As someone pointed out in our comments, you really have to wonder why someone would disclose their voting preferences at a candidate dinner....

Ric Caric said...

Thanks to d for the kind words. We have to deal with this at Morehead State U because we have a right-wing pod on campus. The anecdotes at Lawyers, Guns, and Money really capture the dilemna of right-wing academics here as well as in California. What the right-wingers are looking for is to be "comfortable" in the sense of having their own little ideological bubbles where they aren't challenged by colleagues, disagreeable students, or the last forty years of intellectual life. They want their bubbles at elite universities and they want it all handed to them rather than have to fight. In a way, it's all pretty odd. But that's what right-wing academics are--pretty odd.
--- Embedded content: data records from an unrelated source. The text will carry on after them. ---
Calculated properties

| Formula | Case | Method | Remark | Result |
|---|---|---|---|---|
| Si vacancy (V_Si) near the interface of a coherent Si$_{0.75}$Ge$_{0.25}$ film on Si(001) | depth 2.1 Å in Si$_{0.75}$Ge$_{0.25}$ from interface 1, 4 Si nearest neighbours | HSE06 | one site in one model; this method missed its lab check; includes rebonding | vertical level above valence band of Si0.75Ge0.25 (charge -2 to -1) 0.47 eV; relaxation energy after the vertical transition (charge -2 to -1) 0.17 eV; mass-weighted displacement ΔQ between the charge states (-1/-2) 7.2 amu^½ Å |
| near-interface Si dangling bond with one Si–Si and two Si–O back bonds in a stack of SiO$_2$ on Si$_{0.75}$Ge$_{0.25}$(110) coherently strained to Si | at a depth of 1.4 Å in amorphous SiO$_2$ from interface 1 | HSE06 | one site in one model; one charge is only metastable; this method missed its lab check | vertical level above valence band of Si0.75Ge0.25 (charge -1 to 0) 0.66 eV; relaxation energy after the vertical transition (charge -1 to 0) 0.57 eV; mass-weighted displacement ΔQ between the charge states (0/-1) 3.1 amu^½ Å |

Calculated properties

| crystal | symmetry | case | method | mean atomic volume [Å3/atom] |
|---|---|---|---|---|
| MoHfP2 | P-3m1 | +3.6% uniaxial strain along [11-20] | LDA | 16 |
| tetragonal Pb3Hf2TiO9 | #123 | under 8 GPa pressure | MACE-MPA-0 (machine-learned potential) | 13 |
| MoVC2 | R-3m | - | PBEsol | 9 |
| tetragonal Hf3Nb2O10 | #139 | ε_biax = +1.2% in the (001) plane | PET-MAD-S 1.6 (machine-learned potential) | 11 |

H migration along the Si⁰-Si³⁺-O path at the Si(110)/SiO2 interface (model H, entry 52, Si-Si bond length 2.31 Å, Si-O-Si angle 146°) in the +1 charge state under +1.0% strain was studied in r2SCAN (CP2K, relaxed), where its formation energy (references: atom in bulk crystalline Si, host with the same charge) equals -1.36 eV and its final-state energy relative to the initial state of the hop equals 0.356 eV.
the second variant of the Σ17(410) grain boundary in iridium with chlorine atoms occupying interstice 1 and replacing the host atom at the spacious site was studied in PET-MAD (a learned potential), where its segregation energy normalized by the number of defects equals -3.08 eV and its excess free volume equals 1.63 Å.
a Σ = 13 (320) molybdenum grain boundary with O in place of the tightly packed Mo atom and S in place of the loosely packed one was studied in r2SCAN (our DFT code, on a learned potential's structure), where its specific resistance equals 1.120 fΩ m².
Within HSE06 (VASP, on a learned potential's structure), Be hopping along O-Si⁴⁺-O in amorphous SiO2, model E (around 50: Si-O-Si 125° and 131°) is found to have an energy of formation relative to the atom in the silicon crystal of -0.115 eV and a migration barrier of 2.32 eV.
Simulation summary

Ca2IrN (Cmcm) | LDA | bulk modulus B 80 GPa
CaMgO₂ (Pmmn, no. 59) | DD-RSH-CAM | calculated lowest direct band-to-band transition energy minus band gap in DD-RSH-CAM 0.00 eV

Calculations on LaHfF7 [P21] with r2SCAN (remark: signs depend on the cell's orientation) yield an electrons' part of the Pockels coefficient (r22) of 0.14 pm/V, an electrons' part of the Pockels coefficient (r32) of -0.02 pm/V, an electrons' part of the Pockels coefficient (r52) of -0.04 pm/V, an electrons' part of the Pockels coefficient (r43) of -0.02 pm/V, an electrons' part of the Pockels coefficient (r61) of -0.05 pm/V and an electrons' part of the Pockels coefficient (r12) of -0.05 pm/V.
With r2SCAN, we obtain for Sr6Ta2O11 [P1] (remark: signs depend on the cell's orientation) an electrons' part of the Pockels coefficient (r22) of -0.18 pm/V, an electrons' part of the Pockels coefficient (r21) of -0.07 pm/V, an electrons' part of the Pockels coefficient (r62) of -0.07 pm/V, an electrons' part of the Pockels coefficient (r61) of -0.06 pm/V, an electrons' part of the Pockels coefficient (r32) of 0.16 pm/V and an electrons' part of the Pockels coefficient (r23) of 0.04 pm/V.
With r2SCAN and r2SCAN+rVV10, we obtain for K2Se3 (potassium triselenide) [Cmc21] (remark: signs depend on the cell's orientation) an electrons' part of the Pockels coefficient (r33) of 27.9 pm/V, an electrons' part of the Pockels coefficient (r51) of 23.7 pm/V, an electrons' part of the Pockels coefficient (r13) of 18.0 pm/V, an electrons' part of the Pockels coefficient (r23) of 2.29 pm/V and an electrons' part of the Pockels coefficient (r42) of 1.36 pm/V.
Calculations on Ba4 Sn1 Te5 [I4] with r2SCAN and r2SCAN+rVV10 (remark: signs depend on the cell's orientation) yield an electrons' part of the Pockels coefficient (r33) of -3.99 pm/V, an electrons' part of the Pockels coefficient (r51) of -0.84 pm/V, an electrons' part of the Pockels coefficient (r13) of -0.80 pm/V and an electrons' part of the Pockels coefficient (r41) of 0.00 pm/V.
Computed values

* Ba₂HfRuO₆ (P4/mmm), +1.6% biaxial strain in the (001) plane: PBEsol (remark: not the ground state) density of states N(E) averaged over approximately E_F ± 0.2 eV 0.376 states/eV per atom, degree of spin polarisation around E_F -15.75 %, maximum local spin moment 1.286 μ_B, mean in-plane normal stress in the tension-positive convention 4.628 GPa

silver plumbite (space group C2/c), (010) in-plane biaxial strain of -2.4%; DFT (PBEsol); mean atomic volume: 17 Å³/atom [experimental value: unstrained Ag2PbO2 (C2/c): volume = 17.34 Å³/atom (diffraction)]
Ga3 P1 Sb2 (space group P3m1); mBEEF; mean atomic volume: 26 Å³/atom
Ag2 Mg1 Pt3 (space group P-3m1); MS0; mean atomic volume: 16 Å³/atom
Ga1 In2 P3 (space group P3m1), (0001) in-plane biaxial strain of -2.25%; vdW-DF2; mean atomic volume: 26 Å³/atom
Ba1 Co1 Cu1 P2 (space group I-4m2); DFT (PBEsol); mean atomic volume: 18 Å³/atom
Ga2 Mg3 Rh1 (space group Immm), uniaxial strain ε = +2% along [100]; DFT (r2SCAN); mean atomic volume: 18 Å³/atom
Al1 In2 P3 (space group Imm2); DFT (PBEsol); mean atomic volume: 24 Å³/atom
Ba1 Ca1 Ge6 Ir2 (space group Amm2); SG4; mean atomic volume: 20 Å³/atom
Al4 As3 In3 P4 (space group R3m); DFT (LDA); mean atomic volume: 23 Å³/atom
tin diselenide (space group R-3m); rev-vdW-DF2; mean atomic volume: 28 Å³/atom [experimental value: SnSe2 (P-3m1): volume = 25.73 Å³/atom (diffraction)]
C1 Si3 (space group R3m), at 7.5 gigapascals; DFT (r2SCAN) (remark: doubtful: the k-mesh, or the interpolation on it, may be too coarse); mean atomic volume: 14 Å³/atom
tetragonal zirconia, uniaxial strain ε = -1% along [001]; PET-MAD-S 1.6+D3(BJ) (machine-learned potential); mean atomic volume: 11 Å³/atom [experimental value: unstrained ZrO2 (P42/nmc): volume = 11.16 Å³/atom (diffraction)]
Br5 Ca2 Cl1 Cs2 (space group Amm2); PBEsol+D3(BJ); mean atomic volume: 32 Å³/atom
wurtzite ZnSe (space group P63mc); PET-MAD-S 1.6+D3(BJ) (machine-learned potential); mean atomic volume: 22 Å³/atom [experimental value: volume = 22.39 Å³/atom (diffraction)]
Mn4 Ru1 Ta1 (space group F-43m), (111) in-plane biaxial strain of -1%; DFT (PBEsol); mean atomic volume: 12 Å³/atom
Mo3 S3 Se2 Te1 (space group P3m1), uniaxial strain ε = +1.6% along [1-100]; rVV10; mean atomic volume: 21 Å³/atom
Cu6 Ge1 Sn1 (space group P-6m2); DFT (r2SCAN); mean atomic volume: 13 Å³/atom
C1 N1 V1 W1 (space group Amm2); AM05; mean atomic volume: 9 Å³/atom
Na2NiZnO4 (space group P2/m), -1.2% uniaxial strain along [100]; r2SCAN+rVV10; mean atomic volume: 10 Å³/atom
Ge3 S1 Te2 (space group Cm); BEEF-vdW; mean atomic volume: 28 Å³/atom
rhombohedral NiF3 (space group R-3c); DFT (PBEsol); mean atomic volume: 11 Å³/atom
Al1 Ga1 N1 P1 (space group P-4m2); hybrid DFT (HSE06); mean atomic volume: 15 Å³/atom
Cd2 In2 S8 Zn3 (space group F222), (001) in-plane biaxial strain of -3.6%; BEEF-vdW; mean atomic volume: 23 Å³/atom
As1 In4 P1 Sb2 (space group P-4m2); SevenNet-l3i5 (machine-learned potential); mean atomic volume: 32 Å³/atom
Ag1 Bi1 Pb1 (space group C2/m); N12; mean atomic volume: 28 Å³/atom
Ga2 P1 Sb1 (space group I-42d); DFT (LDA); mean atomic volume: 23 Å³/atom
Zr4CN3 (space group Pm-3m); DFT (PBEsol); mean atomic volume: 12 Å³/atom
Hf1 Ni5 (space group Cmmm), (100) in-plane biaxial strain of +1.5%; HISS; mean atomic volume: 12 Å³/atom
Al3 Co2 Cu1 (space group Cmmm); PET-OMat-S (machine-learned potential); mean atomic volume: 12 Å³/atom
Au1 In2 O6 Sc1 (space group P-1); optB88-vdW; mean atomic volume: 12 Å³/atom
Ba1 F1 Sc1 Se2 (space group P4/mmm); DFT (PBEsol); mean atomic volume: 23 Å³/atom
Cd1 Cl6 Ir1 Rb1 (space group P312); TM; mean atomic volume: 29 Å³/atom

To CBL--While acknowledging the moderate to liberal tilt of political science myself, I have to admit that I'm still very much on the left side of politics myself. My teaching actually gets more leftist even though I'm scheduling people like William Bennett and Phyllis Schlafly in an "even-handed" way.

Dan Collins said...

This is silly, Ric. Hewing to the establishment tradition in academe is simply a matter of absorbing the attitudes and jargon of the hipsters in the field. The people who are intellectually ill-equipped for the voyage are not those who do traditional scholarship, because that takes some actual chops. They are those who mimic the patois who have nothing to offer.
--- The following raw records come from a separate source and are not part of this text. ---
Calculated properties

At the PBEsol level, Si: the Si(001) surface with 1 Ge, 1 O, 1 Si and 3 H added, structure 759d6f shows an energy from the start of -3.64 eV.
{"compound": "Be8CoIrAl2", "space_group": "P-4m2, no. 115", "system": "P = 3 GPa", "method": "HSE06", "theoretical Eg [eV]": 0.70}
{"compound": "Ir4Rh4Zn4Al3Ga", "space_group": "P-42m, no. 111", "method": "optPBE-vdW", "theoretical Eg [eV]": 0.00}
{"compound": "Fe4PdPtB4", "space_group": "P4/m, no. 83", "system": "FM state", "method": "HISS", "theoretical Eg [eV]": 0.00}
{"compound": "LuZnPO", "space_group": "R-3m, no. 166", "system": "under uniaxial strain of +2.4% in the [0001] direction, other dimensions fixed", "method": "r2SCAN", "theoretical Eg [eV]": 1.16}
Calculated properties

Within r2SCAN+rVV10, NaInTe2 (space group I4/mcm) is found to have a density ρ of 5.29 g/cm^3, an energy above the convex hull of competing phases of -20 meV/atom and an atomization energy per atom of 2.93 eV/atom.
Computed values

Compound; Symmetry; Theory; Volume [Å³ per atom]
Sn₄TaS₅Se₅; Cm, monoclinic; rVV10; 25.2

Calculated properties

compound & symmetry & method & remark & net moment [μB per atom] \\
\hline
Sc23GeSe24S24 & No. 1 & r2SCAN meta-GGA & - & 0.00 \\
Rb3Mg3H2Br7 & No. 63 & r2SCAN+rVV10 & - & 0.00 \\
Hf-Rh-Al compound Hf6Rh7Al16 & No. 225 & r2SCAN meta-GGA & - & 0.00 \\
MgSiAs2 & Pmc21 & r2SCAN meta-GGA & - & 0.00 \\
CoNi3Al4 & Im-3m & r2SCAN meta-GGA & - & 0.19 \\
thortveitite-type In2Si2O7 & - & r2SCAN+rVV10 & - & 0.00 \\
palladium sulfide Pd13S4 & No. 111 & r2SCAN meta-GGA & - & 0.00 \\
Mg7Co2O9 & Fm-3m & r2SCAN+U & - & 0.00 \\
hafnium molybdenum cobalt silicide HfMoCo2Si2 & No. 11 & r2SCAN+rVV10 & the magnetic order is undecided & 0.00 \\
LiSi2BO6 & No. 5 & r2SCAN meta-GGA & - & 0.00 \\
copper iron oxide CuFe3O6 & No. 146 & r2SCAN+U & - & 0.30 \\
MnRuOsSn & F-43m & r2SCAN meta-GGA & - & 0.00 \\
zircon-type LuVO4 & - & r2SCAN meta-GGA & - & 0.00 \\
Pd2AgH & Cmcm & r2SCAN meta-GGA & - & 0.00 \\
barium thorium phosphide BaThP2 & No. 166 & HSE06 hybrid DFT & - & 0.00 \\
CrGeO5 & No. 85 & r2SCAN+rVV10 & - & 0.00 \\
lanthanum carbide La2C & No. 166 & r2SCAN+rVV10 & - & 0.00 \\
ytterbium molybdenum oxide Yb2Mo3O12 & No. 113 & r2SCAN meta-GGA & the magnetic order is undecided & 0.12 \\
Pd-Bi compound PdBi & No. 194 & r2SCAN meta-GGA & - & 0.00 \\
Li2O & P42/mnm & r2SCAN meta-GGA & - & 0.00 \\
CsThIr4Si4 & P4/mmm & r2SCAN meta-GGA & - & 0.00 \\
O3-NaTiO2 & - & DFT-LDA & - & 0.00 \\
NaLiC2O4 & P-1 & r2SCAN+rVV10 & - & 0.00 \\
Li31MnO8SeCl15 & Cm & r2SCAN meta-GGA & - & 0.00 \\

Calculated properties

compound, space group, case, measured, functional, remark, highest phonon wavenumber at q = 0 (without LO–TO splitting) [cm-1]
Tl7Sn3, C2/m, -, -, DFT (PBEsol), without LO-TO splitting, 92
LuCu4In, F-43m, "(001)-plane biaxial strain: +3.6%, cell clamped out of plane", -, PET-MAD-S 1.6 (machine-learned potential), without LO-TO splitting, 242
D022 MoNi3, I4/mmm, -, -, MACE-MPA-0 (machine-learned potential), without LO-TO splitting, 237
LiZn2ScSe4, I-42m, -, -, vdW-DF2, without LO-TO splitting, 316
SrNiSi, P4/nmm, -, -, DFT (PBEsol), without LO-TO splitting, 360
Ca4Bi2O, I4/mmm, +6.75% shear strain between [001] and [110], -, DFT (PBEsol), without LO-TO splitting, 313
MgScIrNi, F-43m, -, -, DFT (PBEsol), without LO-TO splitting, 317
zinc(II) bromide (ZnBr2), P-3m1, -, -, rVV10, without LO-TO splitting, 183
ScPb, Cmcm, -, -, HSE06 hybrid DFT, without LO-TO splitting, 208
Ba2SrAl2As4, C2/m, -, -, PET-OMAD-S (machine-learned potential), without LO-TO splitting, 356
scheelite zirconium orthogermanate, -, -, "highest zone-centre phonon = 802 cm⁻¹ (powder, Raman spectroscopy)", rigid-ion Morse (force field), without LO-TO splitting, 904
CaCu4As2, R-3m, +6.75% shear deformation between [0001] and [1-100], -, PET-OMAD-S (machine-learned potential), without LO-TO splitting, 239
W5Mo4, I4/mmm, at p = 10 GPa, -, MACE-MPA-0 (machine-learned potential), without LO-TO splitting, 265
Ni3S, Cmcm, +1.5% biaxial strain in the (001) plane, -, DFT (PBEsol), without LO-TO splitting, 434
YPt6B2, P6/mmm, -, -, SevenNet-0 (machine-learned potential), without LO-TO splitting, 582
AlInO2Cl2, Pmm2, -, -, rVV10, without LO-TO splitting, 700
MoSiSb, I4mm, -, -, PET-OMAD-S (machine-learned potential), without LO-TO splitting, 300
Ta3ZrW2, P4/mmm, -, -, DFT (PBEsol), without LO-TO splitting, 186
YAlB, Cmcm, -, -, PET-OMat-S (machine-learned potential), without LO-TO splitting, 610
HfCu4Al, F-43m, -, -, DFT (PBEsol), without LO-TO splitting, 354
Ca2Os2Ge2C, C2/m, same cell size and shape as Ca2Fe2Ge2C, -, PET-OMat-S (machine-learned potential), without LO-TO splitting, 1004
Ag2Rh5, I4/mmm, +3% uniaxial deformation along [001], -, DFT (PBEsol), without LO-TO splitting, 230
La2S2Te, P-3m1, -, -, DFT (PBEsol), without LO-TO splitting, 254
Ag2TeI4, I4/m, "(100)-plane biaxial strain: +1.6%, cell clamped out of plane", -, DFT (PBEsol), without LO-TO splitting, 142
Zr2Ag3, P4/nmm, "(100)-plane biaxial strain: +2%, cell clamped out of plane", -, DFT (PBEsol), without LO-TO splitting, 205
GaSeCl, P21/m, on the lattice of GaSCl, -, rVV10, without LO-TO splitting, 402
RbN3, R-3m, -, RbN3 (I4/mcm): highest zone-centre phonon = 2008 cm⁻¹ (infrared), PET-MAD-S 1.6 (machine-learned potential), without LO-TO splitting, 2175
orthorhombic SiS2, Ibam, -, "highest zone-centre phonon = 630 cm⁻¹ (bulk chain structure of edge-sharing tetrahedra, Raman)", DFT-LDA, without LO-TO splitting, 622
ZrAgAl, I4mm, -, -, MACE-MPA-0 (machine-learned potential), without LO-TO splitting, 253
ordered Sr0.25Ca0.75S, P4/mmm, +1.5% axial strain along [110] at fixed cross-section, -, r2SCAN+D3(BJ), without LO-TO splitting, 297
Ba4PC, P2/m, -, -, DFT (PBEsol), without LO-TO splitting, 304
TaCu5Al4, P4/mmm, same cell size and shape as TaRu5Al4, -, DFT (PBEsol), without LO-TO splitting, 323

You know, before he did all of those melting clocks and so forth, Salvador Dali could paint a horse or a dove. That is the portion of excellence that people whom you laud, and whom you resemble, do not accomplish. I'm sorry, but lasting academics are not "performance art" first, and you're really not very bright.

Ric Caric said...

Dan, you just don't know what you're talking about. Sure, there's a lot of mediocre work done in the current methodologies. There was tons of mediocre work done in the traditional genres as well. But the best of contemporary critical scholarship far outstrips its traditionalist competition. One comparison you might try is Susan Bordo's Unbearable Weight and Harvey Mansfield's Manliness. They're both about gender, both very critical of contemporary constructions of gender, and both written by well-known authors. But Bordo runs circles around Mansfield in terms of intellectual sophistication, interpretive skills, and the thoroughness with which she argues her position. Compared to Bordo, Mansfield can't do the theoretical equivalent of painting a bowl of fruit. It's the same all the way around. As I indicated in my posts, conservatives have many limitations as academics. One of those limitations is the quality of their work. People on the left raised their game substantially during the 70's and 80's. Traditionalists have never responded.

Michael said...

"As I indicated in my posts, conservatives have many limitations as academics."
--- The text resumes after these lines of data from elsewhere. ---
DFT results

When the Er-Pt compound ErPt3 (space group Pm-3m) is calculated with vdW-DF-cx, the volume is 16.6 Å³ per atom. In the lab, it shows a volume of 16.63 Å³/atom (diffraction).
When USi3 (uranium trisilicide) (space group Pm-3m) is calculated with r²SCAN0, the volume is 16.6 Å³ per atom. Measurements on USi3 (Pm-3m) find a volume of 16.44 Å³/atom (diffraction).
We ran LAK on sulvanite-type copper niobium sulfide and found that its volume is 21.9 Å³ per atom. As measured, Cu3NbS4 (P-43m) has a volume of 20.80 Å³/atom (294 K, diffraction).
When ε-Cu3Sn (space group Cmcm) is calculated with vdW-DF2, the volume is 17.0 Å³ per atom. Experiment gives Cu3Sn (Cmcm) a volume of 14.27 Å³/atom (293 K, diffraction).
We ran optB88-vdW on hexagonal iron germanide (space group P6/mmm) and found that its volume is 14.4 Å³ per atom. Measurements on FeGe (P213) find a volume of 12.89 Å³/atom (diffraction).
We ran r2SCAN meta-GGA on the Ho-Rh compound HoRh (space group Pm-3m) and found that its volume is 19.4 Å³ per atom. When HoRh (Pm-3m) is measured, the volume is 19.26 Å³/atom (diffraction).
We ran r²SCAN+rVV10 on the nickel molybdenum oxide Ni2Mo3O8 (space group P6_3mc) and found that its volume is 10.7 Å³ per atom.
We ran r²SCANh on rock-salt LaSe (space group Fm-3m) and found that its volume is 28.3 Å³ per atom. In experiments on it, the volume is 27.65 Å³/atom (diffraction).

Q: What does r²SCAN on r²SCAN+rVV10 geometries give for a surface Ni atom (bonded to 6 Al and 4 Ni, and to C of the adsorbate; 0.1 Å below the adsorbate-free surface's top heavy atom; one of 2 alike) beside reacted ZnMe2 (split into CH3Zn (on Al and Ni) and CH3 (on Al and Ni)) on bare NiAl (110) substrate (θ = 1.08 nm⁻²) (remark: other products may be lower)?
A: The ground-state Bader charge of Ni is -1.29 e and the Bader charge on core-ionised Ni, counting the hole's positive charge is -0.52 e.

CuAu-ordered InGaP2 (P-4m2) was studied in WC (remark: doubtful: it includes the strain energy of another functional's geometry), where its energy of mixing from InP and GaP in the F-43m structure equals 24.33 meV/atom.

Computed values

crystal, space group, system, method, remark, result, experimental value
Ba3C, P6_3/mcm, -, MACE-MPA-0 (machine-learned potential), -, atomic volume 46 Å³ per atom, -
Al2PN, P-4m2, -, DFT (r2SCAN), without LO-TO splitting, highest-frequency Γ mode without LO–TO splitting 530 cm^-1, -
cubic AlLaO3, -, uniaxial strain ∥ [110]: +3%, PET-OMAD-S (machine-learned potential), -, strain-induced change in total energy 9.832 meV per atom; stress along the uniaxial loading direction (positive for tension) 8.758 GPa, -
Bi6SrBa, P4/mmm, uniaxial strain ∥ [100]: -1%, DFT (PBE), doubtful, density of states N(E) averaged over approximately EF ± 0.2 eV 0.550 states/eV per atom; strain-induced change in total energy 0.027 meV per atom, -
W4Ag3, Fmm2, -, r2SCAN+D3(BJ)-ATM+SOC, -, density of states N(E) averaged over approximately EF ± 0.2 eV 0.525 states/eV per atom, -
Mg6CoNi2, P2, +2% biaxial strain in the (001) plane, EAM (force field), doubtful: it relaxed to a cell whose proportions differ from the given one's by over 8%, strain-induced change in total energy 3.681 meV per atom; average in-plane stress (tensile positive) 1.494 GPa, -
Hg2SeTe, P3m1, -, SevenNet-0 (machine-learned potential), -, atomic volume 34 Å³ per atom, -
B2 AuTi, -, -, PW91, -, net spin moment 0.5 μ_B/atom, -
GeNbCSn, Pmm2, -, optB88-vdW, -, density of states N(E) averaged over approximately EF ± 0.2 eV 0.606 states/eV per atom; ⟨vF⟩ 4.321 10⁵ m/s, -
Ba2LaVO6, C2/m, -, DFT (PBEsol), doubtful, mh* (harmonic average over directions) 1.586 m_0, -
CaCO3, Ama2, +2% biaxial strain in the (001) plane, DFT (PBE), -, atomic volume 13 Å³ per atom, unstrained CaCO3 (Ama2): volume 12.22 Å³/atom (diffraction)
CuSi4, Ccce, -, PET-OMAD-S (machine-learned potential), -, atomic volume 14 Å³ per atom, -
AgScF4, P4/mmm, at 16 GPa, r2SCANh, -, calculated min. direct gap 3.697 eV, -
SnZnO3, R32, (0001)-plane biaxial strain: -2.4%, DFT (PBE), -, out-of-plane strain normal to (0001) 2.048 %, -
AlGa3As4, P3m1, -, GFN1-xTB (tight binding), -, lowest zone-centre optic mode frequency (negative when imaginary) 39.82 cm^-1, -
ZnHgCdS3, Imm2, -, DFT (LDA), -, atomic volume 22 Å³ per atom, -
HSnPO3, -, "sheet, +1.5% uniaxial strain in its plane, at right angles to a shortest lattice vector", DFT (r2SCAN), -, effective mass of electrons 1.58 m_0, -
SiAl5, C2/m, constrained to the GaAl5 lattice, DFT (PBEsol), doubtful, density of states N(E) averaged over approximately EF ± 0.2 eV 0.443 states/eV per atom, -
GeSSe, P3m1, -, DFT (LDA), -, elastic constant C44 13.02 GPa, -
InAl2GaP3Sb, P1, -, SevenNet-l3i5 (machine-learned potential), -, B0 62 GPa, -
RhBa3SbO7, I4mm, -, MACE-MPA-0 (machine-learned potential), -, shear modulus (VRH average) 45.68 GPa; polycrystalline Young's modulus (Hill) 118.4 GPa; elastic constant C11 174.9 GPa; elastic constant C12 67.68 GPa; elastic constant C13 69.61 GPa; elastic constant C33 121.1 GPa, -
HfPtSe3Te, -, "sheet, +1.6% biaxial strain in its plane", DFT (LDA), doubtful, ionization energy 4.8 eV, -
half-Heusler SnAuSc, F-43m, -, DFT (PBEsol), -, longitudinal acoustic velocity (polycrystalline average) 4.301 km/s; isotropic aggregate VS 2.331 km/s; Debye characteristic temperature from elastic data 276.2 K, -
ZrHfS2Se2, P-3m1, (0001)-plane biaxial strain: +2%, DFT (r2SCAN), -, calculated min. direct gap 1.386 eV, -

Facts being the primary limitation, it is so much easier to just believe. Free your mind, etc., etc...

Ric Caric said...

Yes, a lot of conservatives are research averse. I knew some conservative history graduate students who were very turned off by the "professionalization" of the history field in the seventies and eighties.

Michael said...

Well to be quite honest, the professionalism movement bothered me, also. I love the purity that amateurism nurtures. The big sponsorship money just leads to cheating and performance enhancing drugs.

Anonymous said...

I am sure that I would be classified as a "dated" person by you, however, I really couldn't care what society's moral compass is at this point. I have my own. It is the Holy Bible. It has all I need to know about what is right and what is wrong. I don't agree with all Conservative policies, but I am sure I will be lumped right in there with them, simply for having what you seem to consider old fashioned values. Sadly, I have to work even harder to instill those values into my children before I pay thousands of dollars for them to be "educated" by people who will look down on them for their idiology...the only belief system that seems taboo the way...the nice piece about strangers helping you when your car broke down here in KY...Those folks were more than likely raised by parents and grandparents with the "dated" morals you do not approve of.